■ **What is expected**
Below are records; output exactly the lines from the one with "11.42 Å³/atom (diffraction)" through their final line.

Recorded data

Computed values

AlCoP$_{2}$S$_{6}$, nanosheet by LDA => conduction band minimum below the vacuum level 4.03 eV
ordered W$_{0.5}$Mo$_{0.5}$O$_{3}$ (space group Amm2, no. 38) by revPBE => calculated min. direct gap 1.490 eV
MgSnO$_{2}$ (space group P4/nmm, no. 129) by PBE+D3(BJ) => unit cell dimension a 3.881 Å, lattice parameter c 7.708 Å, calculated density 5.007 g cm⁻³, average distance from each atom to its closest neighbor 2.062 Å
Ge2ZrSnO6 (space group R3m), at 9 GPa by PBEsol (remark: without LO-TO splitting) => highest-frequency Γ mode without LO–TO splitting 850 cm-1
ordered Sn$_{0.5}$Si$_{0.5}$O$_{2}$ (space group P2$_{1}$/c, no. 14) by HSE06@PBE => calculated band gap E$_{g}$ 3.78 eV
Pb$_{2}$SnS$_{2}$Te (space group Imm2, no. 44) by PET-OMat-S (machine-learned potential) => softest optical mode frequency at q = 0 (negative if unstable) -110.3 cm-1
ScAlO$_{3}$ (space group R3c, no. 161), -1% uniaxial strain along [1-100] by r2SCAN (remark: doubtful) => CBM effective mass 2.68 m_0
ordered GaP$_{0.2}$As$_{0.8}$ (space group Cm, no. 8) by PBEsol => calculated band gap E$_{g}$ 0.67 eV; vs expt.: GaP0.2As0.8 (alloy, F-43m): band gap 1.65 eV (300 K, direct, electroreflectance)
W3Ta3PtAg (space group Pmmm), -0.75% biaxial strain in the (001) plane by EAM (force field) (remark: doubtful: it relaxed to a cell whose proportions differ from the given one's by over 8%) => elastic strain energy 2.205 meV per atom, avg. in-plane stress (+ = tension) -2.788 GPa
ZrGeO4 (space group Cmmm) by PBE (remark: doubtful) => softest optical mode frequency at q = 0 (negative if unstable) 132.0 cm-1, average electronic part of the relative permittivity 4.968, n$_{avg}$ (long-wavelength limit, mean over directions) 2.229
ordered InAs$_{0.5}$Sb$_{0.5}$ (space group P$\bar{4}$m2, no. 115) by r2SCAN => average volume per atom 31.8 Å³/atom
GeTe (space group P$\bar{6}$m2, no. 187) by SCAN => average DOS within approximately ±0.2 eV of the Fermi level 0.406 states/eV per atom, average v$_{F}$ 7.682 10⁵ m/s
BeSiAs$_{2}$ (space group P$\bar{6}$m2, no. 187) by PET-OMAD-S (machine-learned potential) (remark: doubtful: it includes the strain energy of another functional's geometry) => ΔE$_{f}$ 0.43 eV atom⁻¹
VCoSi$_{2}$ (space group P4/mmm, no. 123) by PBEsol => calculated density 6.021 g cm⁻³, average distance from each atom to its closest neighbor 2.477 Å, unit cell dimension a 3.783 Å, lattice parameter c 3.200 Å, mean distance between the vanadium site and the 12 closest atoms 2.543 Å
Ir$_{6}$MoSi$_{6}$ (space group P6/mmm, no. 191) by r2SCAN (remark: doubtful) => ΔE$_{f}$ -0.29 eV atom⁻¹
ScInO$_{3}$ (space group P6$_{3}$/mmc, no. 194) by PBEsol => average volume per atom 12.7 Å³/atom
ordered In$_{0.5}$Al$_{0.5}$As$_{0.5}$Sb$_{0.5}$ (space group Pmm2, no. 25) by HSE06@PBE => calculated band gap E$_{g}$ 0.76 eV
cubic SrTiO$_{3}$ by GW (G0W0@LDA) => calculated band gap E$_{g}$ 3.27 eV; vs expt.: band gap 3.25 eV (perovskite, indirect)
Ta2NbWC4 (space group P-6m2), -2% biaxial strain in the (0001) plane by MACE-MPA-0 (machine-learned potential) => elastic strain energy 17.82 meV per atom, avg. in-plane stress (+ = tension) -13.44 GPa
MgAl2CGe (space group P3m1), at 6 GPa by r2SCAN => unit cell dimension a 3.685 Å, lattice parameter c 6.135 Å, calculated density 3.749 g cm⁻³, average distance from each atom to its closest neighbor 2.243 Å, minimum distance from C to its nearest neighbors 2.043 Å, d$_{max}$ from C to its first coordination shell 2.156 Å
Co$_{4}$Al$_{3}$Si (space group R3, no. 146) by PBE => magnetization M 0.20 μB per atom
Zn$_{3}$P$_{2}$ (space group Pn$\bar{3}$m, no. 224) by AM05 => average volume per atom 17.7 Å³/atom; vs expt.: Zn3P2 (P42/nmc): volume 18.59 Å³/atom (diffraction)
InGaO$_{3}$ (space group R32, no. 155), -2.25% biaxial strain in the (0001) plane by PBE => average volume per atom 11.4 Å³/atom; vs expt.: unstrained InGaO3 (P63/mmc): volume 11.42 Å³/atom (diffraction)
ordered CuS$_{0.5}$Se$_{0.5}$ (space group P3m1, no. 156), -0.75% biaxial strain in the (0001) plane by PBEsol => unit cell dimension a 3.778 Å, lattice parameter c 16.91 Å, calculated density 5.675 g cm⁻³, average distance from each atom to its closest neighbor 2.265 Å, minimum distance from S to its nearest neighbors 2.116 Å, d$_{max}$ from S to its first coordination shell 2.292 Å
In6Se7 (space group P21/m), -2% uniaxial strain along [100] by PBEsol => average volume per atom 25.1 Å³/atom; vs expt.: unstrained In6Se7 (P21): volume 25.55 Å³/atom (diffraction)
YSc$_{3}$InN$_{5}$ (space group Imm2, no. 44) by SCAN => average volume per atom 12.3 Å³/atom
ordered Hf$_{0.5}$Ti$_{1.5}$CN (space group Pmm2, no. 25), -3% uniaxial strain along [010] by r2SCAN => average DOS within approximately ±0.2 eV of the Fermi level 0.245 states/eV per atom
LaNaTi$_{2}$O$_{6}$ (space group P4/mmm, no. 123) by PBE (remark: without LO-TO splitting) => highest-frequency Γ mode without LO–TO splitting 749 cm-1
TiNbSi$_{4}$ (space group F222, no. 22), -1.5% biaxial strain in the (001) plane by PBEsol => d$_{max}$ from Ti to its first coordination shell 3.188 Å, strain component in the direction normal to (001) 0.553 %
ordered Rb$_{0.5}$K$_{0.5}$NbO$_{3}$ (space group P4/mmm, no. 123), -0.8% uniaxial strain along [001] by PBE => calculated min. direct gap 1.509 eV
Li3Ag2F5 (space group Immm), +1.6% biaxial strain in the (001) plane, other dimensions held by r2SCAN => hole conductivity effective mass (directional harmonic mean) 2.535 m_0
ordered Sn$_{0.5}$Ge$_{0.5}$O$_{2}$ (space group Cmmm, no. 65) by rigid-ion Morse (force field) => G$_{VRH}$ 136.7 GPa, polycrystalline Young's modulus (Hill) 346.2 GPa, polycrystalline Poisson's ratio ν (Hill average) 0.267, aggregate compressional wave velocity V$_{P}$ 8.041 km/s, S-wave velocity of the polycrystalline material 4.535 km/s, elastic-constant Debye temperature T$_{D}$ 683.0 K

■ **Response to the task**
InGaO$_{3}$ (space group R32, no. 155), -2.25% biaxial strain in the (0001) plane by PBE => average volume per atom 11.4 Å³/atom; vs expt.: unstrained InGaO3 (P63/mmc): volume 11.42 Å³/atom (diffraction)
ordered CuS$_{0.5}$Se$_{0.5}$ (space group P3m1, no. 156), -0.75% biaxial strain in the (0001) plane by PBEsol => unit cell dimension a 3.778 Å, lattice parameter c 16.91 Å, calculated density 5.675 g cm⁻³, average distance from each atom to its closest neighbor 2.265 Å, minimum distance from S to its nearest neighbors 2.116 Å, d$_{max}$ from S to its first coordination shell 2.292 Å
In6Se7 (space group P21/m), -2% uniaxial strain along [100] by PBEsol => average volume per atom 25.1 Å³/atom; vs expt.: unstrained In6Se7 (P21): volume 25.55 Å³/atom (diffraction)
YSc$_{3}$InN$_{5}$ (space group Imm2, no. 44) by SCAN => average volume per atom 12.3 Å³/atom
ordered Hf$_{0.5}$Ti$_{1.5}$CN (space group Pmm2, no. 25), -3% uniaxial strain along [010] by r2SCAN => average DOS within approximately ±0.2 eV of the Fermi level 0.245 states/eV per atom
LaNaTi$_{2}$O$_{6}$ (space group P4/mmm, no. 123) by PBE (remark: without LO-TO splitting) => highest-frequency Γ mode without LO–TO splitting 749 cm-1
TiNbSi$_{4}$ (space group F222, no. 22), -1.5% biaxial strain in the (001) plane by PBEsol => d$_{max}$ from Ti to its first coordination shell 3.188 Å, strain component in the direction normal to (001) 0.553 %
ordered Rb$_{0.5}$K$_{0.5}$NbO$_{3}$ (space group P4/mmm, no. 123), -0.8% uniaxial strain along [001] by PBE => calculated min. direct gap 1.509 eV
Li3Ag2F5 (space group Immm), +1.6% biaxial strain in the (001) plane, other dimensions held by r2SCAN => hole conductivity effective mass (directional harmonic mean) 2.535 m_0
ordered Sn$_{0.5}$Ge$_{0.5}$O$_{2}$ (space group Cmmm, no. 65) by rigid-ion Morse (force field) => G$_{VRH}$ 136.7 GPa, polycrystalline Young's modulus (Hill) 346.2 GPa, polycrystalline Poisson's ratio ν (Hill average) 0.267, aggregate compressional wave velocity V$_{P}$ 8.041 km/s, S-wave velocity of the polycrystalline material 4.535 km/s, elastic-constant Debye temperature T$_{D}$ 683.0 K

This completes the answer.